Losses reflect property damage and business interruption to residential, commercial, automobile, industrial, infrastructure, marine cargo and specie, watercraft, and other speciality lines of business, along with post-event loss amplification (PLA) and non-modeled sources of loss.
“Ida was near Category 5 intensity at its landfall and remained for six hours at Category 4 intensity moving inland. The buildings and infrastructure in this region have never experienced such a strong hurricane wind intensity. Due to major damage to power plants, as well as transmission and distribution lines, the widespread power outage will significantly delay full recovery. We expect material impacts to specialty lines from this event. Southern Louisiana has a high concentration of petrochemical plants, refineries, marine cargo and port exposures, power plants and other high-value industrial facilities that were impacted by Ida. These businesses rely heavily on the state’s power grid. With prolonged anticipated recovery times, we expect material business interruption losses to these lines on top of varying degrees of infrastructure damage they sustained,” said Mohsen Rahnama, Chief Risk Modeling Officer, RMS.
The estimate also includes US$2.3–$4 billion losses to the National Flood Insurance Program (NFIP) in the Gulf Coast states. NFIP losses were derived using RMS’ view of NFIP exposure based on 2019 policy-in-force data published by FEMA, the Version 21 North Atlantic Hurricane Models, and the U.S. Inland Flood HD Model.
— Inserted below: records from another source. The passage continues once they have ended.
{"compound": "Zn0.5Cd0.5S/Ge on GaAs(110)", "method": "HSE06 with spin–orbit coupling", "remark": "this method failed a lab check: barrier for electrons", "ΔE_c (Ge relative to Zn0.5Cd0.5S) [eV]": 0.203}
{"compound": "Pt3Ni in contact with amorphous HfO2", "method": "r²SCAN", "remark": "a learned potential made the glass; this method failed a lab check: effective work function on HfO₂", "effective workfunction Φ_eff [eV]": 4.972}
{"compound": "ZrMo2/SiGe (001) contact", "method": "r²SCAN", "interfacial energy σ [J m⁻²]": -0.07}
{"compound": "PdGa (100) grown on BaAg2 (011)", "method": "r2SCAN+rVV10", "ideal work of separation [J m⁻²]": 1.51, "minimum atom–atom distance between film and substrate [Å]": 2.58, "contact potential V_c [eV]": 2.12}
{"compound": "ZnGeAs2 (100) on ZnSnP2 (100), lattice match 2", "method": "r2SCAN+rVV10 with dielectric-dependent hybrid r2SCAN band edges", "remark": "not checked against measurements", "ΔE_v (ZnGeAs2 relative to ZnSnP2) [eV]": 0.44, "ΔE_c (ZnGeAs2 relative to ZnSnP2) [eV]": -0.37}
{"compound": "Zn0.625Mg0.375S0.5Se0.5/GaAs heterojunction on a (110) GaAs substrate", "method": "HSE06 with spin–orbit coupling", "ΔE_v (Zn0.625Mg0.375S0.5Se0.5 relative to GaAs) [eV]": -1.564, "calculated E_g(Zn0.625Mg0.375S0.5Se0.5) [eV]": 3.008, "calculated E_g(GaAs) [eV]": 1.304}
{"compound": "TaS3 (10-1) grown on Ni3Si (110)", "method": "r2SCAN+rVV10", "ideal work of separation [J m⁻²]": 2.12, "minimum atom–atom distance between film and substrate [Å]": 2.11, "contact potential V_c [eV]": 0.41}
{"compound": "LaZn5 (0001) grown on RhF3 (01-12)", "method": "r2SCAN+rVV10", "remark": "this method failed a lab check: work of separation", "ideal work of separation [J m⁻²]": 2.82}
{"compound": "InAs (100) on InP (100), lattice match 2", "method": "r2SCAN+rVV10 with dielectric-dependent hybrid r2SCAN band edges", "remark": "this method missed its lab check", "ΔE_c (InAs relative to InP) [eV]": -0.82, "measured": "the interface of InP with InAs: conduction band offset 0.5 eV (InP's edge is the higher)"}
{"compound": "W0.5Mo0.5Se2/SnS2 heterobilayer", "method": "r2SCAN+rVV10", "binding energy per unit area [meV/Å²]": 14.82, "interfacial distance [Å]": 3.456, "interface dipole [eV]": -0.025}
{"compound": "Cu2O (110) on La2Hf2O7 (110)", "method": "r2SCAN+rVV10 with HSE06 band edges", "ΔE_v (Cu2O relative to La2Hf2O7) [eV]": 2.84, "ΔE_c (Cu2O relative to La2Hf2O7) [eV]": -1.11}
{"compound": "hexagonal La (0001) grown on Ti3Al (0001)", "method": "r2SCAN+rVV10", "ideal work of separation [J m⁻²]": 2.61, "minimum atom–atom distance between film and substrate [Å]": 2.91, "contact potential V_c [eV]": -1.00}
{"compound": "Bi (0001)/TaC (110) interface", "method": "r2SCAN+rVV10", "ideal work of separation [J m⁻²]": 1.37, "equilibrium contact angle [°]": 0, "film–substrate separation [Å]": 2.37}
{"compound": "Ge0.65625Si0.34375/Ge0.8125Si0.1875 heterojunction on a (001) Ge substrate", "method": "HSE06 with spin–orbit coupling", "ΔE_c (Ge0.8125Si0.1875 relative to Ge0.65625Si0.34375) [eV]": 0.171, "ΔE_v (Ge0.65625Si0.34375 relative to Ge0.8125Si0.1875) [eV]": -0.084, "calculated E_g(Ge0.65625Si0.34375) [eV]": 0.737, "calculated E_g(Ge0.8125Si0.1875) [eV]": 0.824}
{"compound": "Co2Si (101) grown on SnO2 (110)", "method": "r2SCAN+rVV10", "minimum atom–atom distance between film and substrate [Å]": 1.81, "interface dipole [eV]": -1.20}
{"compound": "RuAl (111) grown on V2O5 (001)", "method": "r2SCAN+rVV10", "remark": "this method failed a lab check: work of separation", "ideal work of separation [J m⁻²]": 2.26}
{"compound": "TiN on GaN(0001)", "method": "r2SCAN with HSE06 band edges", "remark": "this method failed its lab check", "electron Schottky barrier [eV]": 1.09, "hole Schottky barrier [eV]": 2.06, "measured": "TiN on GaN: Schottky barrier for electrons 0.46 eV (single crystal, (0001) face, 273 K, n-type, sputtered contact film also contains alpha-Ti, current-voltage)"}
{"compound": "crystalline NbVN2 in contact with amorphous Al2O3", "method": "r²SCAN", "remark": "a learned potential made the glass", "work function Φ of the detached electrode [eV]": 3.040, "unrelaxed W_sep [J m⁻²]": 1.422}
{"compound": "WB (001) grown on MgSe2 (100)", "method": "r2SCAN+rVV10", "remark": "this method failed a lab check: work of separation", "ideal work of separation [J m⁻²]": 1.36}
{"compound": "4H-SiC–amorphous Pr0.7Al0.3O1.5 interface", "method": "dielectric-dependent PBE0", "remark": "a learned potential made the glass; 4f levels left out", "calculated energy gap of the insulator [eV]": 5.345}
{"compound": "AgInS2 (110) on AlAs (110)", "method": "r2SCAN+rVV10", "remark": "not checked against measurements", "ΔE_v (AgInS2 relative to AlAs) [eV]": -0.38, "ΔE_c (AgInS2 relative to AlAs) [eV]": -1.27}
{"compound": "CaMg2/Si (111) contact", "method": "r2SCAN with HSE06 band edges", "remark": "this method failed its lab check", "electron Schottky barrier [eV]": 0.30, "hole Schottky barrier [eV]": 0.82}
{"compound": "Al (001)/C49-type TiSi2 (001) interface", "method": "r2SCAN+rVV10", "ideal work of separation [J m⁻²]": 2.33, "work of adhesion W_ad (at most 2γ_metal) [J m⁻²]": 2.33, "equilibrium contact angle [°]": 18, "film–substrate separation [Å]": 1.88}
{"compound": "TaC (100)/FeP2 (010)", "method": "r2SCAN+rVV10 with HSE06 band edges", "remark": "this method failed a lab check: a barrier's change between two metals on one substrate", "electron Schottky barrier [eV]": 0.31, "hole Schottky barrier [eV]": 1.30}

RMS expects insured wind losses in this event to be driven by residential lines, and insured water-related losses to be dominated by commercial and industrial lines.
Additionally, RMS estimates insured losses to offshore platforms, rigs, and pipelines in the Gulf of Mexico to be between US$0.7–$1.5 billion from wind and wave-driven damages. Offshore losses are based on the August 2021 vintage of the RMS Offshore Platform Industry Exposure Database.
Hurricane Ida was the ninth named storm of the 2021 North Atlantic hurricane season, the fourth hurricane, and the fifth named storm to make landfall in the U.S. this season. Ida was also the fourth hurricane to make landfall in Louisiana since 2020, following Hurricanes’ Laura, Delta, and Zeta. Over two months still remain in the 2021 North Atlantic hurricane season, officially ending on November 30.
RMS industry loss estimates for landfalling U.S. hurricanes are comprehensive, reflecting modeled and non-modeled impacts from all major drivers of damage, including wind, storm surge, and inland flooding.